Orchestration and automation tools for telecom networks
Telecom infrastructure management even for small companies is very comlex and resource intensive
As the systems become more and more complex, larger and mutually dependent each on other, the question of keeping them up to date becomes more important. That is especially true for telecommunications where we are used to deal with high amounts of fast moving data, where the number transactions easily exceeds millions per day. To cope with this load, the systems being scaled out by adding more identically configured nodes, like load balancers, proxies, backend servers, message brokers etc. The other important factor distinguishing telecoms infrastructure from other webservices is need for near 100% availability. It is universally expected nowadays that your telecom provider is always up, either by being able to connect the call or deliver your text message within seconds. This factor puts even higher load on the systems administrators who has very little rooms to manouevres when it comes to take systems offline for maintenance or upgrades.
Next level of even more complexity is cloud based services offering telecom infrastructure. It has to deal with all above written multiplied by number of instances (number of clients, tenants etc). But it is not just blind multiplication of course. Most probably there are differences in settings, like IP addresses, port numbers, number of nodes etc. When working with such systems, administrators need to have very well documented procedures and up to date inventory.
Software tools to automate this work has existed for long time. However, for quite long time they were rather complex and/or expensive that the system had to be extremely large to afford it and feel real benefits of such automation. For smaller operations it was out of the reach, and in many cases manual work of system administration was still a preferred choice to go.
Luckily, lately there are plenty of general purpose software automation and orchestration tools which can be very well used also in smaller companies, telecoms included. Applications like Cheff, Puppet, Saltstack, Ansible, Vagrant are few of the examples of great tools which makes life easier for system administrators. It also reduces costs for companies in the age of ever growing cost and scarcity of technical staff.

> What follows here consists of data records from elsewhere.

Computed values

1. ordered CdSiP0.5As1.5 in C2, No. 5, S_P, 1/4 substitution: DFT (PBEsol) substitutional energy 0.40 eV
2. NiAs-type TiSe in P6_3/mmc, No. 194, vanadium replacing titanium, 1/18 substitution: r²SCAN+SOC substitutional energy 1.32 eV
3. CuBS2 in I-42d, Pb substituting for Cu, 1 in 8: TM (remark: doubtful: it includes the strain energy of another functional's geometry) substitutional energy 4.06 eV
4. ZnIn2SnAs4 in I-42m, No. 121, Au_Zn, 1/4 substitution: r²SCAN+SOC (remark: doubtful: it includes the strain energy of another functional's geometry) substitutional energy 1.29 eV
5. rock-salt InP in Fm-3m, No. 225, Au_In, 1/27 substitution: BLYP (remark: doubtful: it includes the strain energy of another functional's geometry) substitutional energy 0.83 eV
6. α-As2Te3 in C2/m, No. 12, W_As (6-fold site), 1/12 substitution: SOGGA11 (remark: doubtful: it includes the strain energy of another functional's geometry) substitutional energy 0.80 eV
7. BaTaSe3 in P63/mmc, K substituting for Ba, 1 in 6: PET-OMat-S (machine-learned potential) substitutional energy 1.27 eV
8. MgRhPdZn in F-43m, Ca substituting for Mg, 1 in 8: r²SCAN+SOC (remark: doubtful) substitutional energy 0.94 eV
9. Sc8GeAs5 in I-4, No. 82, Sb_As (site 1 of 2), 1/10 substitution: MACE-MPA-0 (machine-learned potential) substitutional energy 1.04 eV
10. YGa2Sb in P4/mmm, No. 123, Al_Sb, 1/8 substitution: hybrid DFT (HSE06) substitutional energy 0.23 eV
11. Ba2SrHf2O7 in I4/mmm, No. 139, La_Ba, 1/4 substitution: MACE-MPA-0 (machine-learned potential) substitutional energy -0.41 eV
12. Hf2CrB6 in P-31m, No. 162, Ta_Hf, 1/6 substitution: SevenNet-0 (machine-learned potential) substitutional energy 0.79 eV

In the lab, Ti2N (I41/amd) shows a volume of 12.58 Å³/atom (diffraction). LDA gives δ′-dititanium nitride a volume of 12.1 Å³ per atom. PBE predicts that Ge2Sn3SiN8 (Pm) (-1.5% biaxial strain in the (100) plane) has a volume of 14.2 Å³ per atom. SevenNet-l3i5 (machine-learned potential) predicts that PdRuSi2 (Pmc2_1, #26) has a volume of 14.4 Å³ per atom. Experimentally, Au (Fm-3m) has a volume of 16.88 Å³/atom (293 K, diffraction). PBE gives face-centered cubic gold a volume of 17.9 Å³ per atom. PBEsol predicts that MgPbAs2 (P3m1, #156) has a volume of 28.9 Å³ per atom. r²SCAN gives Pt2CuAl5 (Pm) a volume of 14.6 Å³ per atom. r²SCAN gives Hg3SeTe2 (Imm2) a volume of 33.5 Å³ per atom. PBEsol predicts that Li2ZnTiH8 (P-1, #2) (+3% uniaxial strain along [001]) has a volume of 8.4 Å³ per atom. PBEsol gives SnSi2CO8 (P-4m2) a volume of 17.4 Å³ per atom. SevenNet-0 (machine-learned potential) gives Pb3SSe2 (C2/m, #12) (+3.6% biaxial strain in the (001) plane) a volume of 29.8 Å³ per atom. In experiments on PbO (P4/nmm), the volume is 19.83 Å³/atom (295 K, diffraction). rev-vdW-DF2 predicts that PbO (Cmce) has a volume of 19.1 Å³ per atom. Experimentally, LaOI (P4/nmm) has a volume of 26.12 Å³/atom (diffraction). LAK predicts that PbFCl-type LaOI (P4/nmm) has a volume of 28.2 Å³ per atom. MACE-MPA-0+D3(BJ) (machine-learned potential) predicts that tetragonal Ruddlesden-Popper Sr3Hf2O7 (I4/mmm, #139) (+1.6% biaxial strain in the (001) plane) has a volume of 15.0 Å³ per atom. PBEsol predicts that In2PAs (P3m1, #156) has a volume of 26.8 Å³ per atom. Measurements on PbTiO3 (P4mm) find a volume of 12.68 Å³/atom (298 K, diffraction). PBE gives cubic lead titanate (Pm-3m, #221) (started as Pm-3m) a volume of 12.5 Å³ per atom. As measured, RuO2 (P42/mnm) at ambient pressure has a volume of 10.46 Å³/atom (diffraction). r²SCAN predicts that rutile ruthenium dioxide (at 4.5 GPa) has a volume of 10.3 Å³ per atom.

I will not go into details of each of the above tools and will not try to recommend one or another due to fact that I personally am not familiar with all of them, and based on your needs, your requirements may vary. Some might prefer speed of deployment vs less preparation task, or simplicity over features etc. But there are at least few use cases where I see orchestration and automation tools are invaluable:
- Deployment of new hardware units. It is usually a tedious work to get all required software up and running when you add a new server to the network. Things like setting correct timezone, firewall rules, start scripts are just a few examples which easily get overlooked in these steps;
- Upgrading the software. As mentioned before, downtime is not an option nowadays anymore. Automation tools can be a great help to ensure systems upgrade do not cause any downtime, by rolling updates for example.
- Applying global changes. Sooner or later your vendor or provider or a major partner will decide to change a global setting which is configured in countless configuration files across multiple machines. With properly configured automation system, the change will be quick and less prone to errors.
- Security. Managing list of firewall rules on many machines are real nightmare. Very common problem is removing firewalls during the system troubleshooting (i.e. maybe the firewall is blocking this or that service and that is why it doe snot work) and forgetting to put it back after work is done. Fraud is very common in telecoms. I have personally seen cases where forgetting to put firewall back for half a day caused loss of several tens of thousands dollars due to fraud.
- Adding new tenants or users in cloud service. This is routing task which might need to be run many times, just with different settings. Ideal work for robots, so lets make robots to do it.
Finally, note on importance to understand danger or great powers of these tools. Improperly used they can cause a lot of damage or irrecoverable loss of data. Also, a troubleshooting sometimes can be more difficult that in traditional cases. This article itself was written after failing to spot an error caused by misconfigured automation tool and it took more than 6 hours to find it. Happy automationing!